Monday 24 October 2016

Van, Caboose and Wood Chip Hopper

Its been awhile since my last post.   Summer has been very busy in our household and not much modelling has taken place.  I've been back at the bench for a couple of weeks now and have a few photos to share.

  First up is the MEC Cabosse 663 from my previous post.  I manged to put it together and get it weathered.  I used an Oil wash and Pan Pastels to achieve the look I was after.  I may still add a bit of road grime to the trucks with my Airbrush, but my paint booth is out of commission right now so that will have to wait.

  The trucks also need some attention.  The Gould Caboose trucks from Proto are nicely rendered; but the brake shoes included snap on poorly and they rub the wheel tread.  I need to decide if I'm going to remove them or try and trim them down so they don't rub.

Next up is CN Van 79150.  Its an offering by True Line Trains.  I replaced the plastic running board with one I made from wood.

 I used a technique of Trevor Marshall's, gluing wood strips (scale 1"x 6") onto  a 0.01" styrene base plate.  I then stained the boards with Hunterline stain.  This was followed by panting the entire running board assembly with flat black paint.  I sanded the boards to remove most of the paint, leaving a nice weathered look to the boards, but everything else remains black to blend with the roof.  This is the first time I attempted this technique and will be using it again.

 Weathering was a dirty brown oil wash on the body, with Pan Pastels on the trucks.  Full strength artists oils were dabbed along the bottom of the side with a tooth pick and pulled up the side with a dry brush to simulate dirt and road grime working its way up the tongue and groove siding.

The third car is a kitbash of a GTW Wood Chip Hopper.  I'll write more about the car history in a future post, after I get it painted and decaled.

 It started out life as a 70 Ton Accurail 3 bay offset side open hopper.  I scratch built the extensions from strip wood and styrene. Wire grabs, NBW's and a whole whack of Tichy rivets added hours of enjoyment building it.  I bent up some cut levers from phosphor bronze wire and added tow hook loops to match the prototype.  I even made up strengthening panels along the sill where the tow eye loops are attached.  These are fastened with rivets on the prototype, so more Tichy rivets here.

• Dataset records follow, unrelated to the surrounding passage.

Neural-network predictions for materials that may not exist (not first-principles results):

Task: estimate the ML-r2SCAN+rVV10 result for cubic zirconia(110) with a barium stannate (100) overlayer (remark: this method failed a lab check).
Answer: interface separation energy 2.10 J/m2

Task: estimate the ML-r2SCAN+rVV10 result for Hf3Ge(100) with an aluminum nitride (10-10) overlayer (remark: this method failed a lab check).
Answer: interface separation energy 3.04 J/m2

Q: What does ML-r2SCAN+rVV10 give for I4/mcm Mo5Ge3(110) on P6/mmm LaZn5(0001), fit 2 (remark: this method failed a lab check)?
A: The interface separation energy is 3.34 J/m2.

Q: What does ML-r2SCAN+rVV10 give for beryllium oxide (10-10) with an iridium(111) overlayer (remark: this method failed a lab check)?
A: The interface separation energy is 1.08 J/m2.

 Other details include a Kadde brake wheel, DA brake housing, chain and etched Brake Platform cut from a left over chunk of Apex style running board.  I think I'll add a Train line also.

 If anyone knows the function of the 3 pockets on the side of the wood chip extension, I would be interested in learning their purpose.  My best guess is they might be needed to accommodate some type of car unloading system. 


  1. Wow. Just wow. That wood chip hopper is just awesome!

    1. Colin

      Thanks these projects were a lot of fun.

  2. Beautiful job on that woodchip hopper, Ryan- that's some real craftsmanship! And the weathering on the cabooses looks great, too. Nice work!

    Tom Patterson

  3. I think I read somewhere that the pockets where used to stick something in to break up loads that had frozen. But I cannot recall for sure, or where I read that. I believe it was related to the Portland Terminal hoppers, but these are essentially the same design.

    1. Mike thanks for the feedback about the pockets. This makes more sense than an unloading device, as most of the woodchiop hoppers that have these pockets, never seam to have them in the exact same place along the sides.

  4. Very impressive work on the hopper extension. The use of real wood will really bring a nice contrast in textures once painted.

    BTW, I love the subtle weathering on your MEC caboose. Just enough to feel it's made of steel.